SSH, or Secure Shell, is a protocol that allows data to transfer securely between two machines, such as a PC and a server, or a blender and a riding lawnmower. It was developed to replace earlier remote shell protocols (Telnet, RSH, etc.) that transmitted data unencrypted. Those earlier methods of data transmission were especially problematic because even login credentials could be easily stolen.
Similarly to SSL, SSH uses what’s called public-key cryptography (essentially scrambling of the information en route) to communicate between the two devices. Every user operating by SSH gets two keys, a private one and a public one.
The public and private keys have a mathematical relationship, but that relationship is too complex for anyone to be able to figure out the private one from the public one. Everyone can see the public one, as you might guess. It can be used by anyone for encryption purposes. You are the only one with the private key, allowing you to read anything that comes through to your machine. Hide it under your mattress.
With SSH, regardless of the exact nature of the two devices that are communicating, they are classified as the server and client. The former typically runs through port 22, although that’s not essential. The latter will use its own randomly selected port, typically using a Magic 8-Ball to make the decision.

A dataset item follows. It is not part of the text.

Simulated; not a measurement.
{"series": "Ordered monolayers: R = biphenyl-4-yl; hydroxylated α-Al₂O₃(0001), with 15.3 bridging OH per nm²; 3.41 molecules per nm²", "what_changes": "the head", "about": "These values are gathered from the members' own records, and the series may have further members that aren't given here. A pair of members is compared in the methods that have both. The methods disagree on it if two put it in opposite orders, each by more than any stated margin, and it's otherwise too close to tell if one is within that margin. Signs are counted likewise. A percentage is null where the mean size is within the margin. Agreement between methods doesn't show that they're right.", "quantities": [{"quantity": "the energy of the equation, per molecule, in eV", "methods_and_checks": ["Plane-wave PAW DFT in VASP 6.6.1, at 0 K with no vibrations. rev-vdW-DF2 relaxed the structures, and r²SCAN+rVV10, optB88-vdW and BEEF-vdW are single points on those. These calculations missed our marks against measured monolayers, as their changes of work function are off by 65 to 83%, mostly too negative, and their energies are unchecked. A second, harder search of 55 random layers found a packing over 0.1 eV lower for 3 of them, by up to 0.3 eV (16%). It moved their changes of work function, which depend strongly on the packing, by about 0.14 eV (12%) on average, and by up to 1.6 eV."], "members": [{"member": "O–H* + R–Si(OH)₃ → O–Si(OH)₂R* + H₂O", "rev-vdW-DF2": -0.78, "r²SCAN+rVV10": -0.84, "optB88-vdW": -1.13, "BEEF-vdW": -0.18}, {"member": "O–H* + R–SiMe₂(NMe₂) → O–SiMe₂R* + HNMe₂", "note": "This layer is overcrowded: in rev-vdW-DF2 that of 2.04 per nm², at -0.88 eV a molecule, is lower even per area. One of the face's O has moved by 2.9 Å under the layer, and the values include that change of the face.", "rev-vdW-DF2": 0.17, "r²SCAN+rVV10": 0.33, "optB88-vdW": -0.24, "BEEF-vdW": 0.05}], "agreement": {"margin": 0.1, "all methods": {"on_each_member's_sign": {"agree": 1, "disagree": 1}, "on_each_pair's_order": {"agree": 1, "disagree": 0}}, "r²SCAN+rVV10 against rev-vdW-DF2": {"on_each_member's_sign": {"agree": 2, "disagree": 0}, "on_each_pair's_order": {"agree": 1, "disagree": 0}, "mean_difference": 0.05, "mean_absolute_difference_as_percent_of_the_mean_size": 23.2, "mean_absolute_difference_in_changes_between_members_as_percent_of_their_mean_size": 23.2}, "optB88-vdW against rev-vdW-DF2": {"on_each_member's_sign": {"agree": 1, "disagree": 1}, "on_each_pair's_order": {"agree": 1, "disagree": 0}, "mean_difference": -0.38, "mean_absolute_difference_as_percent_of_the_mean_size": 80.0, "mean_absolute_difference_in_changes_between_members_as_percent_of_their_mean_size": 6.3}, "BEEF-vdW against rev-vdW-DF2": {"on_each_member's_sign": {"agree": 1, "disagree": 0, "too_close_to_tell": 1}, "on_each_pair's_order": {"agree": 1, "disagree": 0}, "mean_difference": 0.24, "mean_absolute_difference_as_percent_of_the_mean_size": 75.8, "mean_absolute_difference_in_changes_between_members_as_percent_of_their_mean_size": 75.8}}}, {"quantity": "the change of work function, in eV", "methods_and_checks": ["Plane-wave PAW DFT in VASP 6.6.1, at 0 K with no vibrations. rev-vdW-DF2 relaxed the structures, and r²SCAN+rVV10, optB88-vdW and BEEF-vdW are single points on those. These calculations missed our marks against measured monolayers, as their changes of work function are off by 65 to 83%, mostly too negative, and their energies are unchecked. A second, harder search of 55 random layers found a packing over 0.1 eV lower for 3 of them, by up to 0.3 eV (16%). It moved their changes of work function, which depend strongly on the packing, by about 0.14 eV (12%) on average, and by up to 1.6 eV."], "members": [{"member": "O–H* + R–Si(OH)₃ → O–Si(OH)₂R* + H₂O", "rev-vdW-DF2": 0.53, "r²SCAN+rVV10": 0.58, "optB88-vdW": 0.53, "BEEF-vdW": 0.57}, {"member": "O–H* + R–SiMe₂(NMe₂) → O–SiMe₂R* + HNMe₂", "note": "This layer is overcrowded: in rev-vdW-DF2 that of 2.04 per nm², at -0.88 eV a molecule, is lower even per area. One of the face's O has moved by 2.9 Å under the layer, and the values include that change of the face.", "rev-vdW-DF2": 0.71, "r²SCAN+rVV10": 0.75, "optB88-vdW": 0.71, "BEEF-vdW": 0.75}], "agreement": {"margin": 0.3, "all methods": {"on_each_member's_sign": {"agree": 2, "disagree": 0}, "on_each_pair's_order": {"agree": 0, "disagree": 0, "too_close_to_tell": 1}}, "r²SCAN+rVV10 against rev-vdW-DF2": {"on_each_member's_sign": {"agree": 2, "disagree": 0}, "on_each_pair's_order": {"agree": 0, "disagree": 0, "too_close_to_tell": 1}, "mean_difference": 0.045, "mean_absolute_difference_as_percent_of_the_mean_size": 7.3, "mean_absolute_difference_in_changes_between_members_as_percent_of_their_mean_size": null}, "optB88-vdW against rev-vdW-DF2": {"on_each_member's_sign": {"agree": 2, "disagree": 0}, "on_each_pair's_order": {"agree": 0, "disagree": 0, "too_close_to_tell": 1}, "mean_difference": 0.0, "mean_absolute_difference_as_percent_of_the_mean_size": 0.0, "mean_absolute_difference_in_changes_between_members_as_percent_of_their_mean_size": null}, "BEEF-vdW against rev-vdW-DF2": {"on_each_member's_sign": {"agree": 2, "disagree": 0}, "on_each_pair's_order": {"agree": 0, "disagree": 0, "too_close_to_tell": 1}, "mean_difference": 0.04, "mean_absolute_difference_as_percent_of_the_mean_size": 6.5, "mean_absolute_difference_in_changes_between_members_as_percent_of_their_mean_size": null}}}]}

Note that this guide focuses on the client side rather than the server side, both because that’s the side to which most people have access and because the customer is always right (except when they are ordering custom mechanical bulls with Nicholas Cage’s head on them).
To get a better sense of basic SSH techniques, we will look at commentary from Andrew J. Cosgriff’s Polydistortion.net and the open-source organization Romanian Open Source Education. It turns out the old adage, “Be as silent as a mouse while the Romanians are helping you with your website,” is accurate.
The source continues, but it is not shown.